While we believe that the better practice would be to have the
borrower separately represented practical consideration must be
given to the cost of one attorney for the borrower, rather than
two, and the fact that in protecting the lender the attorney will
also protect the borrower. The possible conflict of interest
situation weighed in that frame of reference is so minimal as not
to require us to find it unethical. An attorney for a lending
institution may represent both the institution and the borrower,
providing, of course, that he makes it plain to the borrower that
he is representing the lender also and that, if an unforeseen
conflict does arise, he will advise the borrower so that the latter
can then obtain his own attorney.
As DR 5-105(C) states, the attorney in each case first must
decide that he can properly exercise his independent professional
judgment on behalf of both sides of the transaction. DR 5-105(A),
in referring to when a lawyer should decline employment, says that
he must do so if his independent professional judgment "will be or
is likely to be adversely affected." Paragraph (C) of that rule
uses the language that the lawyer may represent multiple clients
"if he believes that he can adequately represent the interests of
each." Therefore, it is a judgment to be made by each attorney as
the situation arises, and any attempt by this Committee to
promulgate guidelines would be presumptuous and raise the inference
that lawyers could not be trusted to make proper decisions under DR
5-105. Lawyers have been put on notice by the Kamp case and by
decisions of this Committee that they cannot with impunity
represent obviously conflicting positions.
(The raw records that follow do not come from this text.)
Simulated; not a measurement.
{"formula": "NH4I3", "space_group": "Pnma", "property": "orbital make-up of the electronic states", "method": {"name": "r²SCAN+rVV10, with Löwdin's projections of the states", "program": "our DFT code", "known_error": "In our tests on 61 crystals, our DFT code and VASP agreed within 0.05 eV on a centre and 1 point on a share nine times in ten, but another choice of orbitals often changes a share by 10 to 60% of itself, and typically moves a centre by 0.1 eV, or by 0.3 for an early metal's d and 0.7 for a metal's p."}, "notes": ["Our DFT code projects the states on free atoms' orbitals, made orthogonal by Löwdin's method, and our own script averages over energy, so counts and shares are approximate.", "A shell's centre is the mean energy of the middle 80% of its filled states, over all its element's atoms, and its marks are the means around their 10% and 90% points. Its count includes its share of the bonds, so a formally empty shell has one too.", "What a shell has below the lowest energy that is counted, as in the 2s bands of N, O and F, is left out, so its count can be short.", "Energies are from the valence-band top, and states are counted down to −12 eV. A shell may have gaps between its marks, so its centre is a mean and needn't be a level. Weight in a distant band can pull a mark far out, and the centre too.", "The shares of the highest filled and the lowest empty state are means over any states that are degenerate with them. Those within 0.3 eV can differ, since a flatter band nearby can outweigh that state.", "The rest of the states lies in shells that aren't named, such as most elements' outer s, or in no orbital, as between the atoms.", "These states are calculated without spin–orbit coupling, which would split I 5p.", "The remaining notes are on the crystal's structure and ground state.", "With spin–orbit coupling a gap in r²SCAN+rVV10 is usually too narrow, so it needn't be nearer the real one than the gap without."], "caution": "The crystal's structure or ground state is in some doubt; see the notes after the results.", "values": {"filled_shells": {"N 2p": {"electrons_per_atom": 4.2, "centre_eV": -8.78, "lower_mark_eV": -8.9, "upper_mark_eV": -8.5}, "H 1s": {"electrons_per_atom": 0.5, "centre_eV": -8.79, "lower_mark_eV": -9.2, "upper_mark_eV": -7.1}, "I 5p": {"electrons_per_atom": 5.2, "centre_eV": -1.44, "lower_mark_eV": -3.5, "upper_mark_eV": -0.3}}, "shares_within_0.3_eV_of_the_valence_band_top_percent": {"I 5p": 98, "the rest": 1}, "shares_within_0.3_eV_of_the_conduction_band_bottom_percent": {"I 5p": 94, "the rest": 5}, "shares_of_the_highest_filled_state_percent": {"I 5p": 99, "the rest": 1}, "shares_of_the_lowest_empty_state_percent": {"I 5p": 93, "H 1s": 1, "the rest": 6}}, "structure": {"cell": {"a": 10.712, "b": 6.556, "c": 9.499}, "sites": [["N", "4c", 0.1582, 0.25, 0.0189], ["H", "4c", 0.0693, 0.25, 0.0605], ["H", "4c", 0.2223, 0.25, 0.1], ["H", "8d", 0.1698, 0.1217, 0.9579], ["I", "4c", 0.1198, 0.25, 0.5473], ["I", "4c", 0.342, 0.25, 0.3376], ["I", "4c", 0.4172, 0.25, 0.7618]], "relaxed_in": "r²SCAN+rVV10", "starting_structure": "a calculated one from the Materials Project"}, "ground_state": {"method": "r²SCAN+rVV10", "program": "our DFT code", "energy_above_hull_meV_per_atom": 0, "magnetic_order": "none"}, "notes_on_the_results": {"notes": ["The remaining notes are on the crystal's structure and ground state.", "In our tests on crystals of molecules, so narrow a gap in r²SCAN+rVV10 was typically 25 to 40% narrower than HSE06's, which may itself be too narrow."]}, "run_times": {"this_property": ["Our DFT code, r²SCAN+rVV10 single point with density of states (32 atoms, 36 k-points, 324-point k-mesh for the density of states): 54 s on 16 vCPUs (AMD EPYC)."]}}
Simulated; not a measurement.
{"formula": "LaPdGa", "space_group": "Pnma", "property": "plasma frequency and Fermi velocity", "method": {"name": "r²SCAN", "program": "Our DFT code and BoltzTraP2 26.3.1", "known_error": "In our tests on 28 metals, its plasma frequencies missed the measured ones by 13% in the median and were mostly too high, most of all in the magnets Fe and FeSn, at 1.7 and 2.6 times the measured."}, "notes": ["BoltzTraP2 interpolated the bands from 6500 irreducible k-points. The sums over the Fermi surface are at 300 K, without spin–orbit coupling. The plasma frequency is Drude's, unscreened. All electrons are taken to have one mean free path λ, which isn't calculated. Correlations that make electrons heavier are left out."], "caution": "The crystal's structure or ground state is in some doubt; see the notes after the results.", "structure": {"cell": {"a": 7.289, "b": 4.642, "c": 7.707}, "sites": [["La", "4c", 0.0319, 0.25, 0.192], ["Pd", "4c", 0.2903, 0.25, 0.9023], ["Ga", "4c", 0.1638, 0.25, 0.5772]], "relaxed_in": "r²SCAN", "starting_structure": "a calculated one from the Open Quantum Materials Database"}, "values": {"plasma_frequency_eV": 2.69, "rms_fermi_velocity_1e5_m_per_s": 3.61, "resistivity_times_mean_free_path_1e-16_ohm_m2": 28.0, "lowest_plasma_frequency_eV": 2.43, "highest_plasma_frequency_eV": 2.93, "resistivity_times_mean_free_path_along_best_axis_1e-16_ohm_m2": 25.4, "resistivity_times_mean_free_path_along_worst_axis_1e-16_ohm_m2": 30.8}, "ground_state": {"method": "r²SCAN", "program": "our DFT code", "energy_above_hull_meV_per_atom": 0, "magnetic_order": "none"}, "notes_on_the_results": {"notes": ["The plasma frequency is 2.93 eV along b, 2.69 along a and 2.43 along c, with a root mean square of 2.69.", "The resistivity times λ is 25.4 × 10⁻¹⁶ Ω m² along b, 28.5 along a and 30.8 along c, with a harmonic mean of 28.0.", "The remaining notes are on the crystal's structure and ground state.", "Only estimates put some other structures of this formula higher, so one may still be lower. They rest partly on a stored DFT result in ABINIT's r²SCAN, shifted by a fit to the scale of our DFT code's r²SCAN, and partly on a structure that a learned potential relaxed, and DFT didn't."]}, "run_times": {"this_property": ["Our DFT code, r²SCAN single point with band energies, 17 runs (12 atoms, 200 k-points): from 9 s (bands at 63 k-points) to 55 s (bands at 1,197 k-points) on 16 vCPUs (AMD EPYC), summing to 9.8 min.", "BoltzTraP2, band interpolation and Boltzmann transport, 5 runs (12 atoms, 8 bands): from 3 s (63 irreducible k-points) to 35 s (2,394 irreducible k-points) on 4 vCPUs (AMD EPYC), summing to 52 s.", "BoltzTraP2, band interpolation and Boltzmann transport (12 atoms, 8 bands, 6,500 irreducible k-points): 3.3 min on 32 vCPUs (AMD EPYC).", "Together these used 4.4 vCPU-hours."]}}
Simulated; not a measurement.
{"formula": "LaTe", "space_group": "Fm-3m", "property": "the elastic constants, and the bulk, shear and Young's moduli", "method": {"name": "small strains, starting from the crystal as relaxed in r²SCAN+rVV10", "program": "our DFT code", "run_in": "r²SCAN+rVV10", "as_run": ["Our DFT code strained the relaxed crystal, in r²SCAN+rVV10."], "in_general": "The cell is strained slightly along each independent direction, its atoms are relaxed, and the elastic constants are read from the stresses, in the ground state's own method and magnetic order. The moduli are Hill's means for a dense polycrystal at 0 K. They say how a perfect crystal gives at first, and nothing of when it yields or breaks. Our DFT code, VASP or ABINIT gives the forces and stresses, and our own scripts fit the constants to them. Outside our DFT code they also relax the atoms, and they correct VASP's stress for its cutoff."}, "notes": ["Our DFT code strained the relaxed crystal, in r²SCAN+rVV10."], "caution": "Some of these results are doubtful; see the notes after them.", "values": {"bulk_modulus_in_GPa": 61, "shear_modulus_in_GPa": 24, "Young's_modulus_in_GPa": 64}, "structure": {"cell": {"a": 6.462}, "sites": [["La", "4a", 0, 0, 0], ["Te", "4b", 0.5, 0.5, 0.5]], "relaxed_in": "r²SCAN+rVV10", "starting_structure": "a measured one from the Crystallography Open Database"}, "notes_on_the_results": {"notes": ["Elastic constants in GPa (atoms relaxed under strains of about 2%): C₁₁ = 155, C₁₂ = 13.8, C₄₄ = 9.2.", "A polycrystal, by Hill's mean: bulk modulus 61.0 GPa, shear modulus 24.0 GPa, Young's modulus 63.7 GPa, Poisson's ratio 0.33. The crystal is so anisotropic that the mean is only a rough guide, since Reuss's and Voigt's bounds put the shear modulus between 14.2 and 33.9 GPa."]}, "run_times": {"this_calculation": ["Our DFT code, r²SCAN+rVV10 relaxation in a fixed cell for the elastic constants, 2 runs (2 atoms, 18×18×18 k-mesh, 1 step): 8 to 10 s each on 16 vCPUs (AMD EPYC)."]}}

It seems to us that this Committee should not suggest or
approve any form of letter from attorney to client but that it
should be left to each individual attorney to make clear to the
client that he is representing both parties.
The inquirer also asks whether the situation would be
different if the attorney for the lending institution were also one
of its directors. We think not. While as a director he might pass
upon the loan and its terms, his responsibilities as an attorney
are entirely different. See our Opinion 229, 95 N.J.L.J. 81 (1972).
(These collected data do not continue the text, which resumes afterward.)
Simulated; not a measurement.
{"formula": "Rb3Ag4Br9", "space_group": "R-3m", "property": "plasma frequency and Fermi velocity", "method": {"name": "r²SCAN+rVV10", "program": "The DFT code and BoltzTraP2 26.3.1", "known_error": "In our tests on 28 metals, its plasma frequencies missed the measured ones by 13% in the median and were mostly too high, most of all in the magnets Fe and FeSn, at 1.7 and 2.6 times the measured."}, "notes": ["BoltzTraP2 interpolated the bands from 396 irreducible k-points. The sums over the Fermi surface are at 300 K, without spin–orbit coupling. The plasma frequency is Drude's, unscreened. All electrons are taken to have one mean free path λ, which isn't calculated. Correlations that make electrons heavier are left out."], "caution": "Some of these results are doubtful; see the notes after them.", "structure": {"cell": {"a": 7.433, "c": 30.573}, "sites": [["Rb", "3a", 0, 0, 0], ["Rb", "6c", 0, 0, 0.4223], ["Ag", "6c", 0, 0, 0.1669], ["Ag", "6c", 0, 0, 0.28], ["Br", "9e", 0.5, 0, 0], ["Br", "18h", 0.1635, 0.8365, 0.8937]], "relaxed_in": "r²SCAN+rVV10", "starting_structure": "a calculated one from the Alexandria database"}, "values": {"plasma_frequency_eV": 1.48, "rms_fermi_velocity_1e5_m_per_s": 3.35, "resistivity_times_mean_free_path_1e-16_ohm_m2": 76.7, "lowest_plasma_frequency_eV": 0.65, "highest_plasma_frequency_eV": 1.76, "resistivity_times_mean_free_path_along_best_axis_1e-16_ohm_m2": 54.9, "resistivity_times_mean_free_path_along_worst_axis_1e-16_ohm_m2": 370}, "ground_state": {"method": "r²SCAN+rVV10", "program": "dft", "energy_above_hull_meV_per_atom": 33, "magnetic_order": "none"}, "notes_on_the_results": {"notes": ["The plasma frequency is 1.76 eV in the ab plane and 0.65 along c, with a root mean square of 1.48. On their own k-mesh, these sums have 0.23 states per eV and atom at the Fermi level.", "The resistivity times λ is 54.9 × 10⁻¹⁶ Ω m² in the ab plane and 370 along c, with a harmonic mean of 76.7.", "In this method it has few carriers, whose number rests on a slight overlap of the bands, so these figures are only rough.", "The remaining notes are on the crystal's structure and ground state.", "The crystal's relaxation began in space group R32 with 16 atoms in the primitive cell, and ended within 0.03 Å of the higher symmetry of space group R-3m.", "By the formula's charges, there are holes on its Ag or its anions, which r²SCAN+rVV10 may spread too far. So the real crystal may have moments or a gap, as most other salts with such holes do in our calculations."]}, "run_times": {"this_property": ["r²SCAN+rVV10 single point with band energies, 7 runs (16 atoms, 108 k-points): from 12 s (bands at 58 k-points) to 2.3 min (bands at 320 k-points) on 16 vCPUs, summing to 7.4 min.", "BoltzTraP2, band interpolation and Boltzmann transport, 4 runs (16 atoms, 4 bands): from 2 s (28 irreducible k-points) to 4 s (396 irreducible k-points) on 4 vCPUs (AMD EPYC), summing to 12 s.", "Together these used 2.0 vCPU-hours."]}}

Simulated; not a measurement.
{"formula": "ZrZnSb2", "space_group": "P4/mmm", "property": "band gap", "method": {"name": "HSE06, without phonons or spin–orbit coupling, but for the values that name the coupling", "program": "dft", "known_error": "In our tests HSE06 closed several narrow gaps, of up to 0.3 eV, and an optical one of 0.75 eV. A zero can also be false where the real crystal has a lower symmetry."}, "structure": {"cell": {"a": 3.804, "c": 6.048}, "sites": [["Zr", "1a", 0, 0, 0], ["Zn", "1b", 0, 0, 0.5], ["Sb", "2h", 0.5, 0.5, 0.2487]], "relaxed_in": "r²SCAN", "starting_structure": "a calculated one from the Alexandria database"}, "values": {"band_gap_eV": 0.0, "band_gap_with_spin_orbit_eV": 0.0}, "ground_state": {"method": "r²SCAN", "program": "dft", "energy_above_hull_meV_per_atom": 150, "band_gap_eV": 0.0, "band_gap_with_spin_orbit_eV": 0.0, "magnetic_order": "none"}, "notes_on_the_results": {"notes": ["When HSE06 is made self-consistent with spin–orbit coupling, there is still no gap."]}, "run_times": {"this_property": ["HSE06 single point with band energies (4 atoms, 245 k-points, bands at 8 k-points): 17 s on 16 vCPUs (Intel Xeon).", "r²SCAN+SOC single point with band energies (4 atoms, 294 k-points, with a search for the band edges over many further k-points): 6 s on 16 vCPUs (Intel Xeon).", "HSE06+SOC single point with band energies (4 atoms, 245 k-points, bands at 3 k-points): 66 s on 16 vCPUs (Intel Xeon).", "Together these used 24 vCPU-minutes."]}}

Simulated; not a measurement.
{"formula": "Na4CaP6O18", "space_group": "C2/c", "property": "band gap", "method": {"name": "HSE06, without phonons or spin–orbit coupling, but for the values that name the coupling", "program": "dft"}, "structure": {"cell": {"a": 13.076, "b": 8.104, "c": 13.951, "beta": 95.87}, "sites": [["Na", "8f", 0.1642, 0.1219, 0.4681], ["Na", "8f", 0.1668, 0.3721, 0.9156], ["Ca", "4e", 0, 0.8774, 0.25], ["P", "8f", 0.0852, 0.1918, 0.1122], ["P", "8f", 0.0922, 0.4533, 0.6168], ["P", "8f", 0.2292, 0.3576, 0.253], ["O", "8f", 0.0009, 0.073, 0.1255], ["O", "8f", 0.0128, 0.3281, 0.6336], ["O", "8f", 0.0331, 0.3719, 0.1015], ["O", "8f", 0.1536, 0.1628, 0.0352], ["O", "8f", 0.153, 0.2088, 0.2153], ["O", "8f", 0.1599, 0.4287, 0.5389], ["O", "8f", 0.1591, 0.4846, 0.7187], ["O", "8f", 0.1776, 0.1466, 0.8007], ["O", "8f", 0.2398, 0.3583, 0.3596]], "relaxed_in": "r²SCAN", "starting_structure": "a measured one from the Crystallography Open Database"}, "values": {"band_gap_eV": 7.36, "gap_type": "direct", "valence_top_at": "Γ", "conduction_bottom_at": "Γ", "least_direct_gap_eV": 7.36, "band_gap_with_spin_orbit_eV": 7.36}, "ground_state": {"method": "r²SCAN", "program": "dft", "energy_above_hull_meV_per_atom": 6, "band_gap_eV": 6.21, "magnetic_order": "none"}, "notes_on_the_results": {"notes": ["Spin–orbit coupling doesn't change the gap in r²SCAN on this structure, and so is taken not to change HSE06's."], "on_the_method": {"known_error": "In our tests on 19 crystals other than halides to which it gave over 6 eV, HSE06 missed the measured gap, mostly an edge of absorption, by 0.65 eV on average, and was usually too narrow."}}, "run_times": {"this_property": ["HSE06 single point with band energies (58 atoms, 9 k-points, bands at 5 k-points): 45 s on 16 vCPUs (AMD EPYC).", "r²SCAN+SOC single point with band energies (58 atoms, 18 k-points, with a search for the band edges over many further k-points): 53 s on 16 vCPUs (AMD EPYC).", "Together these used 26 vCPU-minutes.", "Of these, the runs added for a study of the band edges with spin–orbit coupling (methods run: r²SCAN+SOC) used 14 vCPU-minutes.", "A calculation may also rest on runs that weren't added for it."]}}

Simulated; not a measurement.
{"formula": "Al2Ge2O7", "space_group": "C2/c", "property": "electronic permittivity and Born charges", "method": {"name": "HSE06 perturbation theory, with the ions held, on the structure from r²SCAN", "program": "dft", "known_error": "In our tests of HSE06 on 19 crystals without moments, the electronic permittivity was typically 2% from the measured one, and at worst 35% too low."}, "notes": ["The indices and the reflectance, at normal incidence, hold well below the gap and above the vibrations, and the polarisability is by Clausius and Mossotti's relation. A single permittivity is a mean over directions, and the single index and the reflectance follow from the mean electronic permittivity. The principal indices are listed lowest first, and the birefringence is their spread.", "Tensors have x along a and y in the plane of a and b, and a Born tensor is that of the atom at its site's listed position, with a row for each direction of the field. An element's sites are numbered in the structure's order.", "The structure's stability wasn't tested in HSE06.", "The remaining notes are on the crystal's structure and ground state.", "The gap in r²SCAN is typically 20 to 30% too narrow, by our tests."], "structure": {"cell": {"a": 7.159, "b": 7.741, "c": 9.715, "beta": 110.49}, "sites": [["Al", "8f", 0.1707, 0.0769, 0.4788], ["Ge", "8f", 0.2407, 0.2517, 0.7946], ["O", "4e", 0, 0.6659, 0.25], ["O", "8f", 0.1008, 0.0831, 0.1026], ["O", "8f", 0.2111, 0.2723, 0.3714], ["O", "8f", 0.2133, 0.4313, 0.1014]], "relaxed_in": "r²SCAN", "starting_structure": "a measured one from the Crystallography Open Database"}, "values": {"electronic_permittivity": 2.88, "refractive_index": 1.7, "principal_refractive_indices": [1.686, 1.696, 1.707], "birefringence": 0.021, "reflectance_below_the_gap": 0.067, "electronic_polarisability_Å3_per_formula_unit": 11.6, "electronic_permittivity_tensor": [[2.85, 0, -0.02], [0, 2.88, 0], [-0.02, 0, 2.91]], "born_charges_e": [{"site": "Al", "mean": 2.96, "tensor": [[2.72, 0.24, -0.21], [-0.05, 3.13, -0.09], [-0.23, 0, 3.03]]}, {"site": "Ge", "mean": 3.42, "tensor": [[3.56, 0.08, 0.01], [0.3, 3.32, -0.02], [0.01, 0, 3.38]]}, {"site": "O1", "mean": -1.74, "tensor": [[-2.79, 0, -0.45], [0, -1.2, 0], [-0.42, 0, -1.24]]}, {"site": "O2", "mean": -1.89, "tensor": [[-1.93, -0.17, -0.29], [-0.24, -1.92, -0.54], [-0.21, -0.54, -1.83]]}, {"site": "O3", "mean": -1.89, "tensor": [[-1.54, -0.27, 0.52], [-0.22, -1.8, -0.17], [0.36, -0.14, -2.32]]}, {"site": "O4", "mean": -1.73, "tensor": [[-1.41, -0.22, 0.19], [-0.38, -2.14, 0.43], [0.28, 0.46, -1.65]]}]}, "ground_state": {"method": "r²SCAN", "program": "dft", "energy_above_hull_meV_per_atom": 28, "magnetic_order": "none"}, "notes_on_the_results": {"notes": ["The field's k-mesh was a little too coarse. So the response is corrected by two thirds of the change that r²SCAN shows from that mesh to a converged one, since HSE06's electronic permittivity changed by about that share in our tests. Uncorrected, its mean is 2.87."]}, "run_times": {"this_property": ["HSE06 single point (22 atoms, 12 k-points): 34 s on 16 vCPUs (Intel Xeon).", "HSE06 DFPT permittivity and Born charges with their ground state (22 atoms, 12 k-points): 6.8 min on 16 vCPUs (AMD EPYC).", "r²SCAN DFPT permittivity and Born charges with their ground state, 2 runs (22 atoms): 31 s (12 k-points) and 2.0 min (45 k-points, 96-point k-mesh for the field's response in a reduced basis) on 16 vCPUs (AMD EPYC).", "Together these used 2.6 vCPU-hours."]}}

We do conclude, however, that one attorney should not
represent both parties in connection with the preparation and
execution of a contract of sale. Generally, it is at this stage of
negotiations for the sale of property that a buyer and a seller
have their greatest difficulties. Their interests are in conflict
if for no other reason than the buyer wishes to obtain the property
as cheaply as possible and the seller wishes to get the highest
price. At this juncture, also, there can and frequently do arise
disputes concerning fixtures to be left in the premises, assumption
of mortgages, mortgage contingencies, and other matters in which
there can be serious disagreements, in all of which the interests
of the buyer and seller will be diametrically opposed.
There are many reported cases which illustrate these problems
and we cite but two, Winter v. Toldt, 32 N.J. Super. 443 (App. Div.
l954), and Clark v. Jelsma, 40 N.J. Super. 58 (App. Div. 1955).
While these are both suits by real estate brokers, they provide
examples of disputes between parties as to the provisions of a
contract of sale.
Further difficulties are presented if the same attorney tries
to represent both parties at the closing, where there may be
disputes about the changed condition of the property between the
date of the contract of sale and the closing, adjustments of taxes
and assessments, and escrow funds. Other matters might be
mentioned, but these suffice to point up the danger involved. In
such situations, the attorney cannot exercise his independent
professional judgment in behalf of one client without adversely
affecting the other. DR 5-105(A).
We, therefore, conclude that, assuming full disclosure and
consent, the practice of one attorney representing both the
borrower and the lender may present problems in some instances, but
is not unethical and is not precluded by decisional law and should
be approached with great caution. However, the representation of a
buyer and a seller in connection with the preparation and execution
of a contract of sale of real property is so fraught with obvious
situations where a conflict may arise that one attorney shall not
undertake to represent both parties in such a situation.